▸ Exercise description:
Use the text below on doing whois from the command line to answer these questions.
1. Which switch is used to connect to whois with one of the servers on the list?
2. Where is the only place you can get the full registration information?
3. In the code, which file does the line beginning "WHOIS=" search with grep?

▸ Excerpt provided:
════════

You should be able to get whois for almost any domain, actually there are regulations to make sure that's the case. But obviously it's not the case always. To do whois properly from command line, you have to first:
1) connect to whois using the -h switch with one of the servers on this list:
NOTE: each ending/tld has one "main registrar"
2) What you get in return, will include a field that gives you the whois server address of the registrar where the domain is actually registered.
NOTE: You can get the full registration information only from the registrar where the domain is actually registered.
If you run:
$ whois google.com
It will try to do this for you in the background (as far as I understand), but depending on the system and whois version, it's often not doing it well and might also be prone to being rate-limited.
Below a quick code example for doing whois "properly". I've tested it with a large number of sites, and it avoids the usual rate-limit issues and returns a much higher 'complete result' rate than any other method I had tried.
TLD=$(echo $DOMAIN | cut -d. -f2-)
WHOIS=$(grep -w ^$TLD whois_server.txt | cut -d ' ' -f2)
timeout 2 whois -h $WHOIS "domain "$DOMAIN"" | grep " " | grep -v "Status:" | tr ':' '=' | tr -d ' ' | tr '[a-z]' '[A-Z]' > whois.bash
REGIST=$(cat whois.bash | grep WHOISSERVER | cut -d= -f2)

════════

▸ Study material:
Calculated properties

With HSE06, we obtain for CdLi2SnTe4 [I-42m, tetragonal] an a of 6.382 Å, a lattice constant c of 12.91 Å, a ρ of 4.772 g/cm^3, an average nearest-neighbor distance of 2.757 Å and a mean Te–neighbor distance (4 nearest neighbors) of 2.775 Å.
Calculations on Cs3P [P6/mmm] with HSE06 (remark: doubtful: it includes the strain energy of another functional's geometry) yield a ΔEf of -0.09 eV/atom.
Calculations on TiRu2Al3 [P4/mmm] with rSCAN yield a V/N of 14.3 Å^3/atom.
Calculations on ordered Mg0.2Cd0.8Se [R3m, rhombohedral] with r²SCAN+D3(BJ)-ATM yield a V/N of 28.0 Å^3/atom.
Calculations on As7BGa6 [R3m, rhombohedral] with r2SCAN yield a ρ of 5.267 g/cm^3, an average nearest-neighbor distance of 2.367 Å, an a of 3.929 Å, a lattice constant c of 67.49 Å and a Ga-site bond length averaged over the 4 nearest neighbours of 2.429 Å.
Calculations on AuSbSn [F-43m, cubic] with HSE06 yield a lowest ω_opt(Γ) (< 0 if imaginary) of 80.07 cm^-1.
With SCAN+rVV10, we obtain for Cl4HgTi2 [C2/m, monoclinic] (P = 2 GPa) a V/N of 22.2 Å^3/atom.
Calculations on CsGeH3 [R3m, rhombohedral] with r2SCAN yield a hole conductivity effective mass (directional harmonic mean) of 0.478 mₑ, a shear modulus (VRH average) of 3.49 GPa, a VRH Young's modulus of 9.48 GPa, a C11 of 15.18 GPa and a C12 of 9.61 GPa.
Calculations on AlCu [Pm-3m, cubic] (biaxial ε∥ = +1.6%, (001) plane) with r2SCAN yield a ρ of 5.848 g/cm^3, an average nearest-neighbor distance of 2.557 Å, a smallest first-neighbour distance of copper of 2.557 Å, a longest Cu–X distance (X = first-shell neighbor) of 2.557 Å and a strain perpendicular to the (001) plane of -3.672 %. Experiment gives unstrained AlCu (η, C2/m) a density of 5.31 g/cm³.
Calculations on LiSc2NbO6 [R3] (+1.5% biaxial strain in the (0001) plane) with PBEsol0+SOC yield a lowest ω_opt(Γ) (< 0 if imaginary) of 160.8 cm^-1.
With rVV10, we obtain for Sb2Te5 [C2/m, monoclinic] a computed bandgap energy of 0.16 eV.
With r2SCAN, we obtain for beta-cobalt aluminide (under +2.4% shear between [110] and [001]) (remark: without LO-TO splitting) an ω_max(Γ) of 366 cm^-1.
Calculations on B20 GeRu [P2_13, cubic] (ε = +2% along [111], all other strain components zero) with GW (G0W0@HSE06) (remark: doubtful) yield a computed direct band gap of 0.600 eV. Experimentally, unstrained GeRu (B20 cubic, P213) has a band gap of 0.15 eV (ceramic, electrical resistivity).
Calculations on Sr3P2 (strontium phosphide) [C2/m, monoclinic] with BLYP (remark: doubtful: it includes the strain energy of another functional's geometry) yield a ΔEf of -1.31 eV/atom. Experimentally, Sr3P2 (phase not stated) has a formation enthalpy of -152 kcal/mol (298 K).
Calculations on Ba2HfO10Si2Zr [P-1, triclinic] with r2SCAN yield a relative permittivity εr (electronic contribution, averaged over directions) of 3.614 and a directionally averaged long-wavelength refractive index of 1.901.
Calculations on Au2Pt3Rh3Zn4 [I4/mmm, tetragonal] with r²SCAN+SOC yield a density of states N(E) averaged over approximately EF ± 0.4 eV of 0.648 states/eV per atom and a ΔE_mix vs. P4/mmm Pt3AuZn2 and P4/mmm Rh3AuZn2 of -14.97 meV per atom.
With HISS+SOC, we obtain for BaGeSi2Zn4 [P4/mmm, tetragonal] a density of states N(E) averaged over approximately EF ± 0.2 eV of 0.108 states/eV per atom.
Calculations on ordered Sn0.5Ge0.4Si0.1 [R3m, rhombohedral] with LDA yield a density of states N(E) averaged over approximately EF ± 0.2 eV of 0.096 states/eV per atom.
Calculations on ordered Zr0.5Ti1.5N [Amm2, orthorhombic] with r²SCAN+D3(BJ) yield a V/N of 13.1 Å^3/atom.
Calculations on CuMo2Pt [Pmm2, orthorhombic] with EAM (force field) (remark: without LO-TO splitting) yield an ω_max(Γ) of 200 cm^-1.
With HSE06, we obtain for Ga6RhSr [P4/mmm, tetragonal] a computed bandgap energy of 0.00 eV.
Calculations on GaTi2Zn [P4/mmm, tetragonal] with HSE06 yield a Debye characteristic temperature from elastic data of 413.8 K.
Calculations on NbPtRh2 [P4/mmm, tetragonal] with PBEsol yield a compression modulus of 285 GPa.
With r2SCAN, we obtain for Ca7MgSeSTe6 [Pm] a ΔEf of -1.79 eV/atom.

════════

▸ Expected output:
1. The -h switch.
2. From the registrar where the domain is actually registered.
3. whois_server.txt